• _What to work on_: Going through the entries below, work out how many lines have the string "neighbours" in them. Give the number and nothing more.

• _Records_:
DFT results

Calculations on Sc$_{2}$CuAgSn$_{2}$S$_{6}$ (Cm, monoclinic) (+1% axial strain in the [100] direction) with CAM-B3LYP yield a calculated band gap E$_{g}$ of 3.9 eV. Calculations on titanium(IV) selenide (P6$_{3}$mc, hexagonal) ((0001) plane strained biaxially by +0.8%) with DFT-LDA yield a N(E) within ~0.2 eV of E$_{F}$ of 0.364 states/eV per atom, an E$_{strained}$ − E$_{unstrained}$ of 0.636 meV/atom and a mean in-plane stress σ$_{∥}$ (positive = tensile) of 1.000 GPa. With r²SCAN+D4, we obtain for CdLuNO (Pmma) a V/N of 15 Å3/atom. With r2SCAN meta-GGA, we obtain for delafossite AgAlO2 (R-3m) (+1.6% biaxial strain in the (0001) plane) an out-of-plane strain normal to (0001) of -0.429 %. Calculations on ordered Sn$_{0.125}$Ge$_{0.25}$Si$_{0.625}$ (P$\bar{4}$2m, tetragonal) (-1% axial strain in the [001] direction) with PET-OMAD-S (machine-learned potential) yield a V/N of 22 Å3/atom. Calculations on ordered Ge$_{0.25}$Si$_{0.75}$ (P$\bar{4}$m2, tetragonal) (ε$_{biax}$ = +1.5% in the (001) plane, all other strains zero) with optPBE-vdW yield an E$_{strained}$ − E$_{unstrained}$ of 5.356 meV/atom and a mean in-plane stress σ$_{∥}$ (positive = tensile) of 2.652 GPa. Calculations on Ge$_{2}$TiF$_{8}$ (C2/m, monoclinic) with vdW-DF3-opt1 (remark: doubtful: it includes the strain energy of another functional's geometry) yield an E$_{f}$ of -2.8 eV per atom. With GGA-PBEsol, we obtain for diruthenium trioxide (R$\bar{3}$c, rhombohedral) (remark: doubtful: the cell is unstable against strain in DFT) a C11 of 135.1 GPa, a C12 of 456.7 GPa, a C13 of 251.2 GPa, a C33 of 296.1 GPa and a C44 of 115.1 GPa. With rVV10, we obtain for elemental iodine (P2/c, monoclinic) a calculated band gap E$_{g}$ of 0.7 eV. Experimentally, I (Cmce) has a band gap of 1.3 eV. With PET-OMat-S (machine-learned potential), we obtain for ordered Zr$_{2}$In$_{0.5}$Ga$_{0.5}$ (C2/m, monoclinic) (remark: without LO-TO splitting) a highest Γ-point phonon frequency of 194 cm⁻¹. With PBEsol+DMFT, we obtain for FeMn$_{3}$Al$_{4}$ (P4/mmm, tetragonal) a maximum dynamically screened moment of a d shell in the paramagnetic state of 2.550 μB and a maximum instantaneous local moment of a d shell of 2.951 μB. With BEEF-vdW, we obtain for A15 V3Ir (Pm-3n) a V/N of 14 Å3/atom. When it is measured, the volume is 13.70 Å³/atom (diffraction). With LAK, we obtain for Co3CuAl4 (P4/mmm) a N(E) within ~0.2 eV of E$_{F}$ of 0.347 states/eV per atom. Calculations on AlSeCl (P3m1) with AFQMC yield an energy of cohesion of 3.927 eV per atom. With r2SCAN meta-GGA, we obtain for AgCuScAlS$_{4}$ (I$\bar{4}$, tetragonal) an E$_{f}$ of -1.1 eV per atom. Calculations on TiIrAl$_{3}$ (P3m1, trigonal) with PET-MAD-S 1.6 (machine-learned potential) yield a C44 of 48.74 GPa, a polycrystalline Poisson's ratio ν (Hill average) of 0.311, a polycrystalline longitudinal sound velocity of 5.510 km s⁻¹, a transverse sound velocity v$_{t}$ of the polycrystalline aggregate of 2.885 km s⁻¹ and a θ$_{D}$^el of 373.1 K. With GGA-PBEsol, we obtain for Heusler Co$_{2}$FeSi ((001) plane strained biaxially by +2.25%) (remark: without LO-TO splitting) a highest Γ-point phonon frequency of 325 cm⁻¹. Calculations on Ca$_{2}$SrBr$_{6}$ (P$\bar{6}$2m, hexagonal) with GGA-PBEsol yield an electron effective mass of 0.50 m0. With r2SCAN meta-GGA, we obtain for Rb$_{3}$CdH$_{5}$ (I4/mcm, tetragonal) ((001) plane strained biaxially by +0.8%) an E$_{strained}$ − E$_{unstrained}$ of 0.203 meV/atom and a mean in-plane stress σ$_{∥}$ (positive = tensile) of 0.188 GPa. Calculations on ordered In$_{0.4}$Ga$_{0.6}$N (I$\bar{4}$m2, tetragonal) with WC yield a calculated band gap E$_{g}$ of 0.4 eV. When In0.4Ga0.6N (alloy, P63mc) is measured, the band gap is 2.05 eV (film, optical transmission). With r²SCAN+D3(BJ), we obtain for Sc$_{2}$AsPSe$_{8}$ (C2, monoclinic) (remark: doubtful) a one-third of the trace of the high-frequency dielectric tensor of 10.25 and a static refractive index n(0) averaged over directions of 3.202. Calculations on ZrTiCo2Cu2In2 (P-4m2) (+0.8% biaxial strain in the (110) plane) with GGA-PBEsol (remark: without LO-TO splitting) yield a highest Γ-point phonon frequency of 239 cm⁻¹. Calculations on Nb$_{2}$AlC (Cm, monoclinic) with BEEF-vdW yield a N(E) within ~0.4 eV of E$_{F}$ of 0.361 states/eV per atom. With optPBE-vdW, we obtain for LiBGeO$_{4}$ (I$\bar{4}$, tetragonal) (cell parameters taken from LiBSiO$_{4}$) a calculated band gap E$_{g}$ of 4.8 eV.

==

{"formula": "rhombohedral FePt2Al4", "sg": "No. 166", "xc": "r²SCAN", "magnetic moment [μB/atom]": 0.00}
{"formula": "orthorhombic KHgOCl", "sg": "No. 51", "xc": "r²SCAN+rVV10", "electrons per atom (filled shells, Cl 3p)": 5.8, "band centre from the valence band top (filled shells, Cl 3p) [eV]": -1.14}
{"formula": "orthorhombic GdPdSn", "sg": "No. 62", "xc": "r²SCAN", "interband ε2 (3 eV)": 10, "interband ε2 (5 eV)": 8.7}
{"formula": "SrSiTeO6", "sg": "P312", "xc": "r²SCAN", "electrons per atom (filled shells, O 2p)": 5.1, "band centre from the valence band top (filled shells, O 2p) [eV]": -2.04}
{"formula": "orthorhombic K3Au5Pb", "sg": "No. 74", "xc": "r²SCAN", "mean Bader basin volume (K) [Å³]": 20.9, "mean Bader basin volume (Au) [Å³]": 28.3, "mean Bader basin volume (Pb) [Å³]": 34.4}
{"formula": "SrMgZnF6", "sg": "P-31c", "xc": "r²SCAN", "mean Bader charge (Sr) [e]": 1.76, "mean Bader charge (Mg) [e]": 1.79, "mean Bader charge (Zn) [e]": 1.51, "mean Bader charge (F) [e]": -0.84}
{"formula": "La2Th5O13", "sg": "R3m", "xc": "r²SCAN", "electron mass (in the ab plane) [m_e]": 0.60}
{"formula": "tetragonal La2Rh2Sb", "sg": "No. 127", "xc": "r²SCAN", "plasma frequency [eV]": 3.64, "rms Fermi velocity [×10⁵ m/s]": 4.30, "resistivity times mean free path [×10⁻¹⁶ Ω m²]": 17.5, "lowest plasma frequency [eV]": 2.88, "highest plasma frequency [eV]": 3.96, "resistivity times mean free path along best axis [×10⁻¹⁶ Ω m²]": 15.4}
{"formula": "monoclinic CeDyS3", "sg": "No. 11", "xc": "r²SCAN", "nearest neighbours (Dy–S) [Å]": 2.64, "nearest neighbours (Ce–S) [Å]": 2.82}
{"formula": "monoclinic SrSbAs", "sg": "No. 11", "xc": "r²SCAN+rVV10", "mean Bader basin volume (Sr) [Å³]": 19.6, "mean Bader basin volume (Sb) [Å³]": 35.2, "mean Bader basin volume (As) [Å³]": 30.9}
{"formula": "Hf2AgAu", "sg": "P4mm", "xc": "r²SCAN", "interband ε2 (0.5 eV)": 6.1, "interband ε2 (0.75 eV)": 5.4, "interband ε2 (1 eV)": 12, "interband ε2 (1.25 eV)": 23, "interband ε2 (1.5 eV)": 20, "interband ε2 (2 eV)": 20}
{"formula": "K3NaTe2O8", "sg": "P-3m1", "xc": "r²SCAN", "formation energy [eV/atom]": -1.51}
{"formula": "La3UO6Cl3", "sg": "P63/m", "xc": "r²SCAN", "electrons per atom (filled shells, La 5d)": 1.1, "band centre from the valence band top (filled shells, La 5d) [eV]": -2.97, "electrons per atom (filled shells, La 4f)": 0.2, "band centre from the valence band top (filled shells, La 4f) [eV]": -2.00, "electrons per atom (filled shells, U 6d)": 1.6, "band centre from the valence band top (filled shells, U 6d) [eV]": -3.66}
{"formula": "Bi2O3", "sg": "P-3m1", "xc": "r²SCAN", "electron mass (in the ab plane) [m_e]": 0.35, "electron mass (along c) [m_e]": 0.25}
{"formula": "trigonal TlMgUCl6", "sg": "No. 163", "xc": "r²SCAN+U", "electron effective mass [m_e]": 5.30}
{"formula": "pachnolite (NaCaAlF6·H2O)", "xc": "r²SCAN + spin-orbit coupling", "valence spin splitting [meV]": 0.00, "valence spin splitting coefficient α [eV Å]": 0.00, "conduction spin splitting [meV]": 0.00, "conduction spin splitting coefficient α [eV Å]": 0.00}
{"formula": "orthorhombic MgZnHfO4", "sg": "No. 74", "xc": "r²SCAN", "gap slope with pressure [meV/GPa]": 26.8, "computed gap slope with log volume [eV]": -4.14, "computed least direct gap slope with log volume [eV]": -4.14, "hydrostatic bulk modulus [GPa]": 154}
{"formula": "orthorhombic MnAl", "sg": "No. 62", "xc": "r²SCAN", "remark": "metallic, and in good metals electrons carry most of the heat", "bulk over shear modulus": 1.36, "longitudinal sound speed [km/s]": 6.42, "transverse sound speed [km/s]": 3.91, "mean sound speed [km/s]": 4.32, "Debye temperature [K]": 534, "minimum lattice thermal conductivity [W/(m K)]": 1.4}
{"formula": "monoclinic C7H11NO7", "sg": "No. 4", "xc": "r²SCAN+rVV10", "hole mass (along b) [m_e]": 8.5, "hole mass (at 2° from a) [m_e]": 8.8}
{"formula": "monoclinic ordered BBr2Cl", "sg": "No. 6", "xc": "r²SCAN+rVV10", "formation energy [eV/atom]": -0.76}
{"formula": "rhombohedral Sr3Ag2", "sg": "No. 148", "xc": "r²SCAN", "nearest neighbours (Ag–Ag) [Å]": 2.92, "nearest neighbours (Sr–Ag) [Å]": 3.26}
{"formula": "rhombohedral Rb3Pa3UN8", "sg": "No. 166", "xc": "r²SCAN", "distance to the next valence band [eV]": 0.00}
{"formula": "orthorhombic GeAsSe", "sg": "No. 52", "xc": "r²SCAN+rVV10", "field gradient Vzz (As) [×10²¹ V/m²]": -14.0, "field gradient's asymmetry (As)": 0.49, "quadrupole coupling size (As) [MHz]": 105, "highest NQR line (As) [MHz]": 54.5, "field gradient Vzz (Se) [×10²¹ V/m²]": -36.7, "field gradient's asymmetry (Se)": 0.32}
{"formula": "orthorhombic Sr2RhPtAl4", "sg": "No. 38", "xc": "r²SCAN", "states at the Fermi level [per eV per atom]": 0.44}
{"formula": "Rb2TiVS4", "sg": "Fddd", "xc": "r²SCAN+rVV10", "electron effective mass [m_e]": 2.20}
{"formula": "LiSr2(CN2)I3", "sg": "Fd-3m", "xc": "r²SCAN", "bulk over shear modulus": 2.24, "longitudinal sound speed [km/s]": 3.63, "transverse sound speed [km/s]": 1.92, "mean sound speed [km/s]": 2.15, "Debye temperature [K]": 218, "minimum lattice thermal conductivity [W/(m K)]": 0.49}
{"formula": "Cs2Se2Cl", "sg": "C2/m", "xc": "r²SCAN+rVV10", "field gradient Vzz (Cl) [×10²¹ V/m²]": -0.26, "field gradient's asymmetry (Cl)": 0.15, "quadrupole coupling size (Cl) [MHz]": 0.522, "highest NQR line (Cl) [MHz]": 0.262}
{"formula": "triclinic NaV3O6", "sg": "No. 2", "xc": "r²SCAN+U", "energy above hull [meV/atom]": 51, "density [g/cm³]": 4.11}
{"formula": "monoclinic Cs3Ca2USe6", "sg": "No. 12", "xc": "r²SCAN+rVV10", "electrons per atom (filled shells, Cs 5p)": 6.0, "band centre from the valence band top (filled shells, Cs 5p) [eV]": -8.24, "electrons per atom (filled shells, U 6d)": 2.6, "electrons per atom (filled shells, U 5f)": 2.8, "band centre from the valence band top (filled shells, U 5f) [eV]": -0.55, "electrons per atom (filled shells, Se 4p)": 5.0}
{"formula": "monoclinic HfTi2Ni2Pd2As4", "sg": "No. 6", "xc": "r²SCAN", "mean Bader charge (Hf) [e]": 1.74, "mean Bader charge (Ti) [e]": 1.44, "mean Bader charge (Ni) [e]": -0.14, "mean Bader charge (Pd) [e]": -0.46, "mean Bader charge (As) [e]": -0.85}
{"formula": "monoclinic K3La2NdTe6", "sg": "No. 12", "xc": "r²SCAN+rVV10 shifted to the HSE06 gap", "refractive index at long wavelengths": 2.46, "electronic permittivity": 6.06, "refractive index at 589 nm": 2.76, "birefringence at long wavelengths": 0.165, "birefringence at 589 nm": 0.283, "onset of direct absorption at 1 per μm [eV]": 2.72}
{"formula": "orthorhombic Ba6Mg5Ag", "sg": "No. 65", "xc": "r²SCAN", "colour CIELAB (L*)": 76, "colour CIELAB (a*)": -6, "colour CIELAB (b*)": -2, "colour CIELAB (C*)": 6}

• _Response below_: 2